NoData writes: "Salon is running an elegant article that covers the current state of the copy protection and circumvention debate. The article touches on the DMCA and the SSSCA, with input from Touretzky, Lessig, and others. It offers a dystopic vision of a future where geeks battle increasingly complex copy protection schemes until ultimately, any consumer control over media is outlawed outright. Refreshingly, the article is not a "Salon Premium" feature."

2 of 309 comments (clear)

  1. Re:Hollywood's blessing necessary for broadband? by sulli · · Score: 5, Interesting
    I sell DSL for a living. (Disclaimer: this is my opinion, not that of my employer.) You are absolutely right.

    Hollings is FULL OF SHIT to say that people don't buy broadband due to lack of movies online. Why?

    1. Movies are available online, albeit in crappy divx format and illegal. But they are there.
    2. At least my customers don't make their buying decisions based on this! They buy broadband for standard internet services. Or they don't, because the coverage isn't there, or they don't use the net enough to pay for DSL. Never have I heard this as a reason not to order, or to cancel - and believe me, I have heard 100s of reasons. NEVER.

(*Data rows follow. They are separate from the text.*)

Calculated properties

- tetragonal ordered Zr0.75Ti0.25O2 (space group I-42m, no. 121): r2SCANh theoretical least direct gap 4.95 eV, theoretical band gap with spin-orbit coupling 4.84 eV, density 5.66 g/cm³, energy above competing phases 23 meV/atom
- rhombohedral InYSe3 (space group R3m, no. 160): HSE06 theoretical least direct gap 1.48 eV
- corundum-type Lu2S3: HSE06 theoretical least direct gap 3.85 eV, theoretical band gap with spin-orbit coupling 3.44 eV; vs experimental value: band gap 3.44 eV (295 K, optical absorption edge)
- rhombohedral Bi2SrTe4 (space group R-3m, no. 166): HSE06 theoretical least direct gap 1.27 eV
- BaBi2O(BO3)2 (space group P63/m): r2SCAN+rVV10 theoretical least direct gap 3.26 eV
- orthorhombic CuK2Sb (space group Cmcm, no. 63): HSEsol theoretical least direct gap 1.93 eV, theoretical band gap with spin-orbit coupling 1.70 eV, density 3.44 g/cm³, energy above competing phases -18 meV/atom
- orthorhombic MnErO3: r2SCAN+U (remark: 4f levels left out) theoretical least direct gap 0.56 eV; vs experimental value: MnErO3 (hexagonal, P63cm): band gap 1.6 eV (approximate value, p-type)
- orthorhombic InMg2PN4 (space group Pmn21, no. 31): HSE06 theoretical least direct gap 3.29 eV, density 4.39 g/cm³, energy above competing phases 26 meV/atom
- triclinic Ni3MgB4O10 (space group P1, no. 1): r2SCAN+U theoretical least direct gap 4.08 eV
- cubic Sc2Mn2O7 (space group Fd-3m, no. 227): HSE06 theoretical least direct gap 2.95 eV
- rhombohedral LaGaO3 (space group R-3c): HSE06 theoretical least direct gap 5.56 eV, theoretical band gap with spin-orbit coupling 5.42 eV; vs experimental value: LaGaO3 (Pnma): band gap 4.4 eV
- TeSe (space group P1): HSE06 theoretical least direct gap 1.09 eV, theoretical band gap with spin-orbit coupling 0.86 eV; vs experimental value: Se0.5Te0.5 (alloy, P3121): optical gap 0.75 eV (approximate, nominal composition, optical absorption)
- ScAlCO (space group P63mc): HSE06 theoretical least direct gap 3.45 eV
- Ag2SnTeSe2 (space group Cmc21): HSE06+D3 theoretical least direct gap 0.86 eV, density 6.05 g/cm³, energy above competing phases 86 meV/atom
- tetragonal Ca2Ba2Sb2S (space group I4/mmm, no. 139): HSE06 theoretical least direct gap 1.12 eV, density 4.23 g/cm³, energy above competing phases -6 meV/atom
- monoclinic SnHgAg2Te3S (space group Cm, no. 8): HSE06 theoretical least direct gap 0.56 eV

    Look, movies are everywhere. You can buy or rent DVDs on literally any street corner. You can order hundreds of thousands of DVDs and VHS tapes from Amazon and the like. Broadband has nothing to do with it!

    --

    sulli
    RTFJ.
  2. My letter-to-the-editor to Salon. by coats · · Score: 4, Interesting
    Salon says it likes editorial letters short and concise, so here's my reply to their article:
    Dear Salon:

    Congressional authority with respect to copyright, copy protection, etc, is set by the text of that Supreme Law of the Land, the Constitution of the United States, which grants the power as follows:

    To promote the progress of science and useful arts, by securing for limited times to authors and inventors the exclusive right to their respective writings and discoveries...
    Note that restriction, "limited times." Such measures as those espoused by the existing DMCA and the proposed SSSCA are legal only if they satisfy the following two conditions:

    1) Protection MUST expire upon expiration of copyright; and

    2) Protection MUST be forbidden for non-copyright (i.e., public domain) materials.

    I do not see either of these conditions required in the existing DMCA nor the proposed SSSCA. Both of these acts are unConstitutional on their faces, and those Congressmen, Presidents, and judges who support them are lawbreakers who are violating their oaths of office.

    Sincerely,

    Carlie J. Coats, Jr., Ph.D.

    --
    "My opinions are my own, and I've got *lots* of them!"